§ **Required action**
Use the entries below and reproduce exactly the lines from the one containing "We ran r2SCAN+rVV10" down to the one containing "We ran DFT (PBEsol) on a Cd", both of them included.

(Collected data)

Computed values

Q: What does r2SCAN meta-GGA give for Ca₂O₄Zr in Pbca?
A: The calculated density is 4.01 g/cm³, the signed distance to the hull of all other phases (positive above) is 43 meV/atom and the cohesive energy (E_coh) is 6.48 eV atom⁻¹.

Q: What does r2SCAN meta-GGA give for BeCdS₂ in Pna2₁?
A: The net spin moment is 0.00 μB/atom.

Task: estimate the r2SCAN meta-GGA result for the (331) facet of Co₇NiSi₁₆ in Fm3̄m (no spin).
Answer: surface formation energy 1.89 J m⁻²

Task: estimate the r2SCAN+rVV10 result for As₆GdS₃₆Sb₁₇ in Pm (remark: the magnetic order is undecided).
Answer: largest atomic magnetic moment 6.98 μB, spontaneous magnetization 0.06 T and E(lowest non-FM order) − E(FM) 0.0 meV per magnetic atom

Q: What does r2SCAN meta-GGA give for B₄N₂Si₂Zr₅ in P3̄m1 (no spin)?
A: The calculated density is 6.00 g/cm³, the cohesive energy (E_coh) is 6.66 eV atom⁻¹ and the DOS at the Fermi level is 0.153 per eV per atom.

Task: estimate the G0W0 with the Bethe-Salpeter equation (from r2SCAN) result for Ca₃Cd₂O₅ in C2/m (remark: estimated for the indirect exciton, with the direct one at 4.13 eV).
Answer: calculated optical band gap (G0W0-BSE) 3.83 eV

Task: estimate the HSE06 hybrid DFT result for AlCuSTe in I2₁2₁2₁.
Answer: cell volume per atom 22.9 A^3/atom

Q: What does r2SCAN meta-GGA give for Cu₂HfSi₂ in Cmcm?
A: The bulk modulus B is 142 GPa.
--
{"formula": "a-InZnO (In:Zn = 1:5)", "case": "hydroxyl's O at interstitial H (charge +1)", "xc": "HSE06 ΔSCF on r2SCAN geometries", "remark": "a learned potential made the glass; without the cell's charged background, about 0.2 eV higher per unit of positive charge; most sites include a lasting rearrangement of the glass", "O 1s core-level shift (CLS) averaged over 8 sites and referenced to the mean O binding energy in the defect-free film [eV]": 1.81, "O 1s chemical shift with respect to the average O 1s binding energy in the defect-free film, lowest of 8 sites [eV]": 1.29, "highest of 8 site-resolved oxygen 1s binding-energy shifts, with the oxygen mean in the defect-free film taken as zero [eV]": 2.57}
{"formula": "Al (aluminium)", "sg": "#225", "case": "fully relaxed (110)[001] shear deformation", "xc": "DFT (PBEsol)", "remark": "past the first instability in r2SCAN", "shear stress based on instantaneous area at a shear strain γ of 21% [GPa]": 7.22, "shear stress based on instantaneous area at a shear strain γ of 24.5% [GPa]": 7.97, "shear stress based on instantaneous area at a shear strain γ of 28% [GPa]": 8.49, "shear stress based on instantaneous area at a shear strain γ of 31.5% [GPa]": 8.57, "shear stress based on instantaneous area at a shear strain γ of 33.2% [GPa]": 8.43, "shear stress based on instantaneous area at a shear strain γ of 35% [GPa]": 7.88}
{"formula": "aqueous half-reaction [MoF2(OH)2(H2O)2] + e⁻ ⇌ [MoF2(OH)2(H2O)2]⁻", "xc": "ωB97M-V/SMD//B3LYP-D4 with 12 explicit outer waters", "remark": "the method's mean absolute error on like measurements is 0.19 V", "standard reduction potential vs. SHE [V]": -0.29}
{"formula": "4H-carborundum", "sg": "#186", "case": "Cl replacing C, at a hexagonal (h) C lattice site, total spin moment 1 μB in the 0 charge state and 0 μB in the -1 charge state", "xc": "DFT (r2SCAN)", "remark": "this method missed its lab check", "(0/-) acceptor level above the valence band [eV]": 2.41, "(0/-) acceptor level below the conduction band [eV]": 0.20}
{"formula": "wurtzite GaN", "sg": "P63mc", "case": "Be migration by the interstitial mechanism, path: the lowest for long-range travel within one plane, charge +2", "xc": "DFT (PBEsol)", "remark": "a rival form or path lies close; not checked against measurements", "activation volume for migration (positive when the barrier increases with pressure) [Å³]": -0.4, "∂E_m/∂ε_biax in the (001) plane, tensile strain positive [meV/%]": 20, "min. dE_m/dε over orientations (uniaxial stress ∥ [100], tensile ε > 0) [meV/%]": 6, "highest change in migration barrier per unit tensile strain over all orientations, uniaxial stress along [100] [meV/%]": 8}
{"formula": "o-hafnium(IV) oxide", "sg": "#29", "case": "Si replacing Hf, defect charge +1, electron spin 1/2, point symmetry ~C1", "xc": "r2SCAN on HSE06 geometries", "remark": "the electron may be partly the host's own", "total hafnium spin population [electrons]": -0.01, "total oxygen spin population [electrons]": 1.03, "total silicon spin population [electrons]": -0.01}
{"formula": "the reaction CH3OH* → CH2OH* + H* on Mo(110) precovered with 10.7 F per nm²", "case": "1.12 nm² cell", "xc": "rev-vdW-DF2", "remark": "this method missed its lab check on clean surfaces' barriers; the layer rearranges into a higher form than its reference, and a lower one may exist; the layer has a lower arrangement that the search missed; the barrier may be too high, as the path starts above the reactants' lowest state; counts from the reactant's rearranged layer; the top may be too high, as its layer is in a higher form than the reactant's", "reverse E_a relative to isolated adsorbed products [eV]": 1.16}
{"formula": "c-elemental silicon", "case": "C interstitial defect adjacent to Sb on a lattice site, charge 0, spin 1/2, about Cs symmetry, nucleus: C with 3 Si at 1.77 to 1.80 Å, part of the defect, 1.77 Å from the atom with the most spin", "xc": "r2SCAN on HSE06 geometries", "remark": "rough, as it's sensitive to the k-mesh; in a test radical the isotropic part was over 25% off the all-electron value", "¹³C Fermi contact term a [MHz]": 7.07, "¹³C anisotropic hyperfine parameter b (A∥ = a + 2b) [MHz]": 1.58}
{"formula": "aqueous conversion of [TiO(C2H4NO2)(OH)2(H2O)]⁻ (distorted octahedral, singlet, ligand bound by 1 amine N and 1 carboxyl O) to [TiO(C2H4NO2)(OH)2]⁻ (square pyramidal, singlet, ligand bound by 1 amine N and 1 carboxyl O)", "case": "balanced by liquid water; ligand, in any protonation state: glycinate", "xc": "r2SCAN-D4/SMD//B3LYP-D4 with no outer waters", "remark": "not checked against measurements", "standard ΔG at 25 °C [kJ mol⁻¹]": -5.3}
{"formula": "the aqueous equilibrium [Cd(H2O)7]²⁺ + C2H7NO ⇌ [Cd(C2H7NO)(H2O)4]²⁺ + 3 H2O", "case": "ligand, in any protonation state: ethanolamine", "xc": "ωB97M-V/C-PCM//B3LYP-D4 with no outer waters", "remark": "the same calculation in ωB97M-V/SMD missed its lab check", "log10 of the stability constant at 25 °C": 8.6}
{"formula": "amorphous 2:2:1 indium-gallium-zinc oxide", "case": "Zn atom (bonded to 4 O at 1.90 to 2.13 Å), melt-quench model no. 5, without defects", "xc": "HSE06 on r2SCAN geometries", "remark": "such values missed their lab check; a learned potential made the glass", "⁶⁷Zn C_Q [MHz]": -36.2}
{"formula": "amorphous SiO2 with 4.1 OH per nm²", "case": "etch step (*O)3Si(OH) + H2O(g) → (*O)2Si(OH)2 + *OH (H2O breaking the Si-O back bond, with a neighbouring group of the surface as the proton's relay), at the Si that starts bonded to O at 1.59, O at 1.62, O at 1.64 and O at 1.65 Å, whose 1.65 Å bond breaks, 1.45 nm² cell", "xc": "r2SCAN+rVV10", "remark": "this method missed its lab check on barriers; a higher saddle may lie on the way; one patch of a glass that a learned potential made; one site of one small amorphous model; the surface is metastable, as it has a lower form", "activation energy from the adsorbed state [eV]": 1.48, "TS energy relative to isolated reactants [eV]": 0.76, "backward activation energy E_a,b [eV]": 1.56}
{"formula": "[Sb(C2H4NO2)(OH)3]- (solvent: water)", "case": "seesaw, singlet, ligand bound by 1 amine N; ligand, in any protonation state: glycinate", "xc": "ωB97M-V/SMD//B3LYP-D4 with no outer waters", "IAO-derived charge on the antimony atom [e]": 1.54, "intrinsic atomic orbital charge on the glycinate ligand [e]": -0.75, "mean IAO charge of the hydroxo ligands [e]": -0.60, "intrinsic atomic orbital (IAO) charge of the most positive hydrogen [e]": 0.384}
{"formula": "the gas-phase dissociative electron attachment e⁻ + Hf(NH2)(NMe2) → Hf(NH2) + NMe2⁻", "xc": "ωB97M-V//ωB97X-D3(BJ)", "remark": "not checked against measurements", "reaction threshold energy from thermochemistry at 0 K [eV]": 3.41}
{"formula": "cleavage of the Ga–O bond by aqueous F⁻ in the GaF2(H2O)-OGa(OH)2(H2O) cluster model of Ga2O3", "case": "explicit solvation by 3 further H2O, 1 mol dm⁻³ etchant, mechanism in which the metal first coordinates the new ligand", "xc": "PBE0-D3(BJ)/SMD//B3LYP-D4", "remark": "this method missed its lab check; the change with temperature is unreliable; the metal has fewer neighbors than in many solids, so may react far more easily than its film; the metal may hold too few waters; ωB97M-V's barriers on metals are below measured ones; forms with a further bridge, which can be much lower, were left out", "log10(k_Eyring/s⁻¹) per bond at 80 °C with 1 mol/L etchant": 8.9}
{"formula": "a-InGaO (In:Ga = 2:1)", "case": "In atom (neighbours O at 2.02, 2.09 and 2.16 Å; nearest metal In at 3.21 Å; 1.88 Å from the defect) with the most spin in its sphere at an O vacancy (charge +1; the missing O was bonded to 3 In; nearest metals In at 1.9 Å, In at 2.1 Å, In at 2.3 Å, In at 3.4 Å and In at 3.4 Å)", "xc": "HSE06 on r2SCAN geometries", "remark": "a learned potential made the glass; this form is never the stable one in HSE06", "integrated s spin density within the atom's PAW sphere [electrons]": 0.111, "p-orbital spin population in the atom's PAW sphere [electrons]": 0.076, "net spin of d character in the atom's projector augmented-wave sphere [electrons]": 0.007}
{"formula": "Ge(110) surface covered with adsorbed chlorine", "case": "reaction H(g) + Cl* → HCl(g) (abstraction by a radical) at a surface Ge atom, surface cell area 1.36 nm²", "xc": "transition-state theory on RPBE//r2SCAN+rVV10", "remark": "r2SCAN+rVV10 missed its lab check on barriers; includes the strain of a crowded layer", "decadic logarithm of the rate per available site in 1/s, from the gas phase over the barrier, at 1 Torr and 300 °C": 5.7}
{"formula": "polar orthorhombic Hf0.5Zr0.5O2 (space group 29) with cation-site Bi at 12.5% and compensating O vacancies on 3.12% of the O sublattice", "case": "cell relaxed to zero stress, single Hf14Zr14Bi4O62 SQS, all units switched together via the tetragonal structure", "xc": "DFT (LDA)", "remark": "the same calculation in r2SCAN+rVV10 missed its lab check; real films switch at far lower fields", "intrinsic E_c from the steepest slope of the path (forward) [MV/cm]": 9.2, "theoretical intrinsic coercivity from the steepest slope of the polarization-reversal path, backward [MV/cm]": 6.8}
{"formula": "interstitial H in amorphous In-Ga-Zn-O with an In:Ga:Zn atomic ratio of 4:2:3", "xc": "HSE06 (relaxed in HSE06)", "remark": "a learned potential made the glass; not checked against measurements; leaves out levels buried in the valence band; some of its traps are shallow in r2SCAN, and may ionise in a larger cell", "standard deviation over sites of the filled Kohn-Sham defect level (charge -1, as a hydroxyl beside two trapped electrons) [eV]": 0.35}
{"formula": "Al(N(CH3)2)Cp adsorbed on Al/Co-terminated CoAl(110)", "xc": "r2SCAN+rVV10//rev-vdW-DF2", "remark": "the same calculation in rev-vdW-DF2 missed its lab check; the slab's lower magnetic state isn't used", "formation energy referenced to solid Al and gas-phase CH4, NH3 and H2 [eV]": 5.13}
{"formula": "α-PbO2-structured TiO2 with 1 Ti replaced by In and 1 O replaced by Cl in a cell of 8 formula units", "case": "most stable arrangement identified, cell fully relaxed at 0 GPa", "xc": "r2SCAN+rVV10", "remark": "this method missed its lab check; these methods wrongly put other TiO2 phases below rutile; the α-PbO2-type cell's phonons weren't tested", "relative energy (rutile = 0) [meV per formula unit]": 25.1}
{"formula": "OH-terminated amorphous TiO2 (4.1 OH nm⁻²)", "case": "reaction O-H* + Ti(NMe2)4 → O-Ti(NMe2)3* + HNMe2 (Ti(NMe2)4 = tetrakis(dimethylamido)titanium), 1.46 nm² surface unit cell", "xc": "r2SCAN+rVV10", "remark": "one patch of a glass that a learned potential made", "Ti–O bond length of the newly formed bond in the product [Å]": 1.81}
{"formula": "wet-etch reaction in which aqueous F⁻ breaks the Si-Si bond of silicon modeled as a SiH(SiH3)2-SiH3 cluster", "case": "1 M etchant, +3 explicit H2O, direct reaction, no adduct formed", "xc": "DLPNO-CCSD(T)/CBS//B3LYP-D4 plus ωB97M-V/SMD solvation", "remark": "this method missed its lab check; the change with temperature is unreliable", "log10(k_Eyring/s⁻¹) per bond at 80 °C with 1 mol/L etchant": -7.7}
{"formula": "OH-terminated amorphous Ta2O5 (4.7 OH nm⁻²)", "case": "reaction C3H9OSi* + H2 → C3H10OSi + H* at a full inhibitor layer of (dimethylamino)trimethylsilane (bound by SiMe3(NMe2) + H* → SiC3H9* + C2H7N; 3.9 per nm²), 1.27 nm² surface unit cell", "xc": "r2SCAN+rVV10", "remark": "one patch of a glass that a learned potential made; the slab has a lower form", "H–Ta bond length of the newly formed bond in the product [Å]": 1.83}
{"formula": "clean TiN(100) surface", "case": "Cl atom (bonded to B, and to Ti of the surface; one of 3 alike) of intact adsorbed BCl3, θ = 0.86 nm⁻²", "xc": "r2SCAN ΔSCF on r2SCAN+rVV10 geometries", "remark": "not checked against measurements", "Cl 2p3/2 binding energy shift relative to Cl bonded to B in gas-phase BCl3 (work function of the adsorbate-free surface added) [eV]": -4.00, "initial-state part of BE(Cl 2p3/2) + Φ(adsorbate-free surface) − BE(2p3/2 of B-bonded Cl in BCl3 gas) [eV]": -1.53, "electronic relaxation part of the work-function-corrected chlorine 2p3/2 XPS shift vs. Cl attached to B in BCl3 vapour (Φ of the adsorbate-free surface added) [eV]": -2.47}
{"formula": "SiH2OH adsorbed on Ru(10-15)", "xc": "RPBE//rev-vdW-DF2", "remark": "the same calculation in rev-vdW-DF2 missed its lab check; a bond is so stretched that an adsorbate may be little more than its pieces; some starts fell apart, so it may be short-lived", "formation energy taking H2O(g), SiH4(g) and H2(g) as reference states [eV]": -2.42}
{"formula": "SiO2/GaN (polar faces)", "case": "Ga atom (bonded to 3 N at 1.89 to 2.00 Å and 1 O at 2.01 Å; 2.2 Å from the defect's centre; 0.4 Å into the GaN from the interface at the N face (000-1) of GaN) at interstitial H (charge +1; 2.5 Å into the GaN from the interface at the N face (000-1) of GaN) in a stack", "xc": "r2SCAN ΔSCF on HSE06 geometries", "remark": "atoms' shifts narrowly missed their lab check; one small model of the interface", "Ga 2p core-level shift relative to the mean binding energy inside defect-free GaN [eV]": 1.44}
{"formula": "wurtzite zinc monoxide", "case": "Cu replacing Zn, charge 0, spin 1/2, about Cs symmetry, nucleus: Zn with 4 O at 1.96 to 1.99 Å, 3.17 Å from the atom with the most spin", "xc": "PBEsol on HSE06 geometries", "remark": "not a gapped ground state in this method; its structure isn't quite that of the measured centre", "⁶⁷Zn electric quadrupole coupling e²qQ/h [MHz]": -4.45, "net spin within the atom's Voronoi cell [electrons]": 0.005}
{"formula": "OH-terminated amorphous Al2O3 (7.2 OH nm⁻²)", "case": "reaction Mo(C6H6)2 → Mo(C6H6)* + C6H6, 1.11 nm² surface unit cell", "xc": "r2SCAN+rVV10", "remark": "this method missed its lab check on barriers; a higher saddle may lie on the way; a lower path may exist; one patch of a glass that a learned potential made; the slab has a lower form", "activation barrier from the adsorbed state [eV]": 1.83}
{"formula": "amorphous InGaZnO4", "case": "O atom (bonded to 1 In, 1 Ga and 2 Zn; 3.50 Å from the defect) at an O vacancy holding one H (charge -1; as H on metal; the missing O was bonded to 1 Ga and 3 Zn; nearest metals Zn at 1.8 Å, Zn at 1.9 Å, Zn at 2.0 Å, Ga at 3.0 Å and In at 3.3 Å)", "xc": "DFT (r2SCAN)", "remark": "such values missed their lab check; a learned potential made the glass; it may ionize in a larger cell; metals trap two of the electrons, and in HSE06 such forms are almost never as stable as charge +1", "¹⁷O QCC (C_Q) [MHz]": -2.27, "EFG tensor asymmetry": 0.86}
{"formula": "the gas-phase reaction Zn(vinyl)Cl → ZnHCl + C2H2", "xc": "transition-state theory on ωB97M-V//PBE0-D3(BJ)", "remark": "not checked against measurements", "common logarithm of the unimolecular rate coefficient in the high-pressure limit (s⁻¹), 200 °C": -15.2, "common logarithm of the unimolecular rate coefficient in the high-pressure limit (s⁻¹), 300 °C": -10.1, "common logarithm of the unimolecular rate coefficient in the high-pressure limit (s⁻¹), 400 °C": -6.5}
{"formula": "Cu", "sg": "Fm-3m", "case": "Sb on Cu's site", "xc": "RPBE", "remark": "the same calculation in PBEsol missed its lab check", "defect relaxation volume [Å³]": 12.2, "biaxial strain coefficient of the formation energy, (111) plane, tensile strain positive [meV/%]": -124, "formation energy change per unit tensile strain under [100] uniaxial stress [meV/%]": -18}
==
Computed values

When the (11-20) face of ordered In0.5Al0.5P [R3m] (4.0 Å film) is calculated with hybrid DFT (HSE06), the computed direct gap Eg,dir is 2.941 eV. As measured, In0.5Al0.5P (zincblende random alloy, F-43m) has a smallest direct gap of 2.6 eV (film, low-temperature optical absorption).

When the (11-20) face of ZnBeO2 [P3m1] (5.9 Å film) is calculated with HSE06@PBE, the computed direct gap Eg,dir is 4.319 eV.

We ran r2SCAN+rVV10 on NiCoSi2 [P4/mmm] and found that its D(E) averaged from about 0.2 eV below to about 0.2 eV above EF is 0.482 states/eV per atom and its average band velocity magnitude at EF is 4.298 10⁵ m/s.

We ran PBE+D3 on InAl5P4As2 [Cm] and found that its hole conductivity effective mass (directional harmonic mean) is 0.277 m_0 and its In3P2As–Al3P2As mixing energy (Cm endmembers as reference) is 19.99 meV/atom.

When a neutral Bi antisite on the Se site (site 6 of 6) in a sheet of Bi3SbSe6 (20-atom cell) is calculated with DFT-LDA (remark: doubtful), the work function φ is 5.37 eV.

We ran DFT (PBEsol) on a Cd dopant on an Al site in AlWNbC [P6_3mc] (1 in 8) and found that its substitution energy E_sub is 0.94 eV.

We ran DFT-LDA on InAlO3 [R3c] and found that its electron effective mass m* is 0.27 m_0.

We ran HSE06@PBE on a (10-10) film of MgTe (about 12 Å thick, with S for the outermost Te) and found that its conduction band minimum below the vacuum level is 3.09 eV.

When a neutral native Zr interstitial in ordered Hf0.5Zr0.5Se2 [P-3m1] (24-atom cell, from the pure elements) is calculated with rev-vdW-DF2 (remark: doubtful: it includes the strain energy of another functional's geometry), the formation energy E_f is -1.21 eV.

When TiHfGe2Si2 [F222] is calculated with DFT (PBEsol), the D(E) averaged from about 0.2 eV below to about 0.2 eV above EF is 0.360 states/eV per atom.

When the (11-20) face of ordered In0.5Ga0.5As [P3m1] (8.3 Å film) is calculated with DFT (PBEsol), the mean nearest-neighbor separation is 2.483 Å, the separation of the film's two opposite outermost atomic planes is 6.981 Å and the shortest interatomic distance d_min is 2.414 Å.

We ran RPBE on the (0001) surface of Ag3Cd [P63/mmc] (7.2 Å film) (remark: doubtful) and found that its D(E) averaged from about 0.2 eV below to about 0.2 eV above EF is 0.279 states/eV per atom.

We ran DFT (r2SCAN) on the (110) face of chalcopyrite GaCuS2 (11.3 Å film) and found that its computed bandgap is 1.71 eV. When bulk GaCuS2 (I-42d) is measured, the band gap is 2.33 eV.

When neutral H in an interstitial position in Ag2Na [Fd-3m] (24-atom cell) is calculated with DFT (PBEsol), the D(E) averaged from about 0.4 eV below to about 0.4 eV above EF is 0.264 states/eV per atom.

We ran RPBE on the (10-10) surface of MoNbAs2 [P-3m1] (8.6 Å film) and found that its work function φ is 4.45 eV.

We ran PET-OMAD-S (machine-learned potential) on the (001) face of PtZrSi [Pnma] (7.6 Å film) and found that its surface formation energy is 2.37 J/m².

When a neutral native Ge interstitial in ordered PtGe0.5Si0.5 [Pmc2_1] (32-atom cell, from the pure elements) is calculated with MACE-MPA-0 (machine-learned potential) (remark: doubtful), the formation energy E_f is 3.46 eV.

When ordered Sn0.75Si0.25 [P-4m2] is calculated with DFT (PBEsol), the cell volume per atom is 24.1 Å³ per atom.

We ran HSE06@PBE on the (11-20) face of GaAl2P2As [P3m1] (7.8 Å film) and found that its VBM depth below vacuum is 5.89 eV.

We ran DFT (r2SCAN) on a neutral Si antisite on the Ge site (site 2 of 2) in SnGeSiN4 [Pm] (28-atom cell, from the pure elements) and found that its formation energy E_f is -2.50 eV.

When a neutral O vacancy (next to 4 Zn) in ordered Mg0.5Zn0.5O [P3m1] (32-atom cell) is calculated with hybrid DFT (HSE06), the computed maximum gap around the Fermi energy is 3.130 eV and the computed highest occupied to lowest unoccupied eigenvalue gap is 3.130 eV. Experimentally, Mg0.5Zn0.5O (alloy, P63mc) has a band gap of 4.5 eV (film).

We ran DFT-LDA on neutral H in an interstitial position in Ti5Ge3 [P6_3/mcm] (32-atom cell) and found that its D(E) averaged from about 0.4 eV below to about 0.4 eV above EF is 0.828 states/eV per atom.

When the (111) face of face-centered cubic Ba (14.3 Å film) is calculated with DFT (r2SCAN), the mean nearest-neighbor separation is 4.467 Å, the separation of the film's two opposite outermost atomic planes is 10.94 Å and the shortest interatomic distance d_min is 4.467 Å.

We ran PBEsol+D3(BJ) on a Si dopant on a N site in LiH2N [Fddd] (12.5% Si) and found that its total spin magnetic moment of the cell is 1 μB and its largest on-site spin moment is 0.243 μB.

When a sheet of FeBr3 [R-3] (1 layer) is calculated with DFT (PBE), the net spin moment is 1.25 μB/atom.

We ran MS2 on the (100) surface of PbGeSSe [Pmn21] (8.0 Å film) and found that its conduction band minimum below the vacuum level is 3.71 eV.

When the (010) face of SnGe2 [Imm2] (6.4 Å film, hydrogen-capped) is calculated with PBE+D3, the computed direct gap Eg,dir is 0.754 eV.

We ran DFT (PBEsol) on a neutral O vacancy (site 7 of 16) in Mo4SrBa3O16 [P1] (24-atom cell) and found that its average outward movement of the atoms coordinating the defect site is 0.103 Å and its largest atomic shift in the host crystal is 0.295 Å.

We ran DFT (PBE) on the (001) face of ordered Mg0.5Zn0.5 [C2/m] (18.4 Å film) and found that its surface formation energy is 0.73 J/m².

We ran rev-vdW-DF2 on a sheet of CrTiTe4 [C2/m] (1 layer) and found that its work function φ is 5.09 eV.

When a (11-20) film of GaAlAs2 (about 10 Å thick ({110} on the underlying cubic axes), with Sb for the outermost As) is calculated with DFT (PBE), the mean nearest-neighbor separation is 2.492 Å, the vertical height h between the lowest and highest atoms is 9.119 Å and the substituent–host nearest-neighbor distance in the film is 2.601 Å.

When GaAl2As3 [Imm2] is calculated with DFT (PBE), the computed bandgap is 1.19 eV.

§ **Final answer**
We ran r2SCAN+rVV10 on NiCoSi2 [P4/mmm] and found that its D(E) averaged from about 0.2 eV below to about 0.2 eV above EF is 0.482 states/eV per atom and its average band velocity magnitude at EF is 4.298 10⁵ m/s.

We ran PBE+D3 on InAl5P4As2 [Cm] and found that its hole conductivity effective mass (directional harmonic mean) is 0.277 m_0 and its In3P2As–Al3P2As mixing energy (Cm endmembers as reference) is 19.99 meV/atom.

When a neutral Bi antisite on the Se site (site 6 of 6) in a sheet of Bi3SbSe6 (20-atom cell) is calculated with DFT-LDA (remark: doubtful), the work function φ is 5.37 eV.

We ran DFT (PBEsol) on a Cd dopant on an Al site in AlWNbC [P6_3mc] (1 in 8) and found that its substitution energy E_sub is 0.94 eV.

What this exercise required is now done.